Despite their simplicity and beauty, black holes and their dynamics are still not completely understood in General Relativity. To unlock the full potential of present and future black holes’ observations with gravitational waves, theoretical advances (of up to two orders of magnitude in the precision with which we can predict their dynamics) are needed. While the revolutionary potential of black holes and gravitational waves as laboratories for astrophysics, cosmology, nuclear physics, and particle physics have long been recognized, and the necessary detectors have been or are being built, the necessary theoretical work remains a major challenge. The quantum nature of gravity is difficult to access in a laboratory, but these scales are, in principle, accessible close to black holes, thanks to the large gravitational redshift near black holes.
The theoretical groundwork is needed now, as the precision of gravitational-wave experiments is continuously improving, eventually leading to next generation detectors. These include upgraded current facilities, next-generation ground-based detectors such as the Einstein Telescope and Cosmic Explorer, as well as the space-based LISA mission.

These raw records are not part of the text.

formula, symmetry, case, functional, remark, transition level above valence band (+1/0) [eV]
Ba₂ZrO₄, I4/mmm, point defect K_Ba, ML-DD-RSH-CAM, further charges may be stable, 1.43
ZrO2, Pca21, Sb on O's site, ML-r²SCAN with HSE06 band edges, further charges may be stable, 3.17
Pd₃P₂S₈, P3̄m1, point defect N_S, ML-r²SCAN+rVV10 with HSE06 band edges, further charges may be stable, 0.30
AgCuCdSiTe₄, I4̄, point defect Ru_Ag, ML-HSE, further charges may be stable, 0.38
Rb2CeTeO6, Fm-3m, Rb on Te's site, ML-r²SCAN with HSE06 band edges, further charges may be stable, 1.02
CuZn₂InS₄, I4̄2m, point defect Al_Zn, ML-HSE, further charges may be stable, 2.02
InGa₂P₃, Cc, point defect V_P, ML-DD-RSH-CAM, further charges may be stable, 1.12
Y₂O₃, Ia3̄, point defect V_O, ML-r²SCAN with HSE06 band edges, further charges may be stable, 4.18
KNa₂AuO₂, Pnnm, point defect V_O, ML-r²SCAN with HSE06 band edges, further charges may be stable, 1.09
ordered Al₂CSe₀.₅S₀.₅, I4̄, point defect Co_Al, ML-r²SCAN with HSE06 band edges, further charges may be stable, 0.70
AgInTe2, I-42d, interstitial Te, ML-r²SCAN+rVV10 with HSE06 band edges, further charges may be stable, 0.17
Ga3AlN4, Pm, Si on Ga's site, ML-DD-RSH-CAM, further charges may be stable, 4.27
ScAs₃S₆, P2₁/c, point defect Scᵢ, ML-r²SCAN with HSE06 band edges, further charges may be stable, 1.69
Ca₂V₂O₇, C2/m, point defect W_V, ML-r²SCAN with HSE06 band edges, further charges may be stable, 3.72
Li10Al7PO18, P1, F on O's site, ML-HSE, further charges may be stable, 5.19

© N. Fischer, H. Pfeiffer, A. Buonanno (Max Planck Institute for Gravitational Physics), Simulating eXtreme Spacetimes project
© A. Carvalho
GWSky will tackle the open theoretical problems from complementary directions, leveraging recent breakthroughs in the theory of gravitational waves in both the weak and strong field regimes. GWSky will establish a framework necessary to interpret the gravitational waves from black hole binaries, and provide the community with tools to disentangle different phenomena.
The project is organized around five specific aims:
- Precisely understand the nonlinear dynamics and emission of gravitational waves by isolated black hole binaries in vacuum.

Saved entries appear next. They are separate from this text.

Output of a DFT surrogate for real and hypothetical materials:

Task: estimate the ML model of a learned potential result for amorphous Si38Ta29La28Ti5 oxynitride with 23% N.
Answer: mass density (ρ) 5.53 g/cc

Task: estimate the ML model of a learned potential result for a-Mg–Ge–Te–Se (33 at.% Mg, 9 at.% Ge, 24 at.% Te and 34 at.% Se).
Answer: mass density (ρ) 4.17 g/cc

Q: What does an ML model of a learned potential give for amorphous Ge8Si5Se87?
A: The mass density (ρ) is 3.88 g/cc.

Q: What does an ML model of a learned potential give for a-AlSiScOx (Al:Si:Sc = 48:44:8)?
A: The mass density (ρ) is 2.59 g/cc.

Q: What does an ML model of a learned potential give for a-As–Se (53 at.% As and 47 at.% Se)?
A: The mass density (ρ) is 4.28 g/cc.

Task: estimate the ML model of a learned potential result for amorphous Al80Sr20 oxide.
Answer: mass density (ρ) 3.25 g/cc

Task: estimate the ML model of a learned potential result for amorphous Si62Mg27Ti11 oxide.
Answer: mass density (ρ) 2.50 g/cc

Q: What does an ML model of a learned potential give for amorphous Si44Mg28Ta28 oxide?
A: The mass density (ρ) is 4.17 g/cc.

Q: What does an ML model of a learned potential give for a-Ga–Sb–Te–Se (18 at.% Ga, 21 at.% Sb, 57 at.% Te and 4 at.% Se)?
A: The mass density (ρ) is 5.60 g/cc.

Task: estimate the ML model of a learned potential result for a-Si-Al-Sc-O-N (cation ratio Si:Al:Sc = 58:29:13, N/(N+O) = 0.24).
Answer: mass density (ρ) 2.77 g/cc

Task: estimate the ML model of a learned potential result for a-Si–Sb–Te–Se (13 at.% Si, 5 at.% Sb, 59 at.% Te and 23 at.% Se).
Answer: mass density (ρ) 4.87 g/cc

Task: estimate the ML model of a learned potential result for amorphous Al12Se88.
Answer: mass density (ρ) 3.95 g/cc

Task: estimate the ML model of a learned potential result for a-Al-Te-La-O-N (cation ratio Al:Te:La = 53:36:11, N/(N+O) = 0.11).
Answer: mass density (ρ) 4.26 g/cc

Task: estimate the ML model of a learned potential result for a-Si–As–Te–Se (11 at.% Si, 20 at.% As, 5 at.% Te and 64 at.% Se).
Answer: mass density (ρ) 3.92 g/cc

Q: What does an ML model of a learned potential give for a-Si–As–Se (9 at.% Si, 7 at.% As and 84 at.% Se)?
A: The mass density (ρ) is 3.84 g/cc.

Task: estimate the ML model of a learned potential result for a-Ga–Ge–S (21 at.% Ga, 18 at.% Ge and 61 at.% S).
Answer: mass density (ρ) 3.13 g/cc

- Enable precision gravitational-wave astronomy with efficient and accurate waveform models.
- Characterize astrophysical environments with black hole-binary dynamics.
- Unveil the dark sector and beyond-standard-model physics.

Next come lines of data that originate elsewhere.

Surrogate-model predictions for real and hypothetical materials (not calculations):

formula	symmetry	theory	static k value
K1 Sb1	C2/m	ML-r2SCAN meta-GGA	10.8
Cd2 Ga2 O5	Pbca	ML-r2SCAN meta-GGA	11.7
Al1 Rh1 Se3	P6<sub>1</sub>	ML-r2SCAN meta-GGA	11.5
GaGeH<sub>3</sub>CO<sub>3</sub>	R-3	ML-r2SCAN+U and HSE06	4.78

- Make sense of the gravitational-wave sky by delivering tools for precision gravitational-wave astronomy.
More broadly, GWSky’s goal is to turn gravitational-wave observations into precision laboratories, enabling detectors to reach their full discovery potential by developing innovative techniques to precisely solve the two-body problem in General Relativity and beyond, and by developing theoretical and data analysis tools that will establish if the inevitable deviations from current predictions are due to (1) the presence of very tenuous material media (gas or even dark matter/energy) in the environment of the gravitational-wave sources, or gravitational lensing, affecting the gravitational-wave propagation toward the Earth; (2) modeling systematics (i.e. inaccuracies in the two-body problem solution in vacuum General Relativity); or (3) genuine new physics beyond General Relativity. Through this approach, GWSky will prepare not only for the expected remarkable science, but will also provide the means to interpret unexpected discoveries.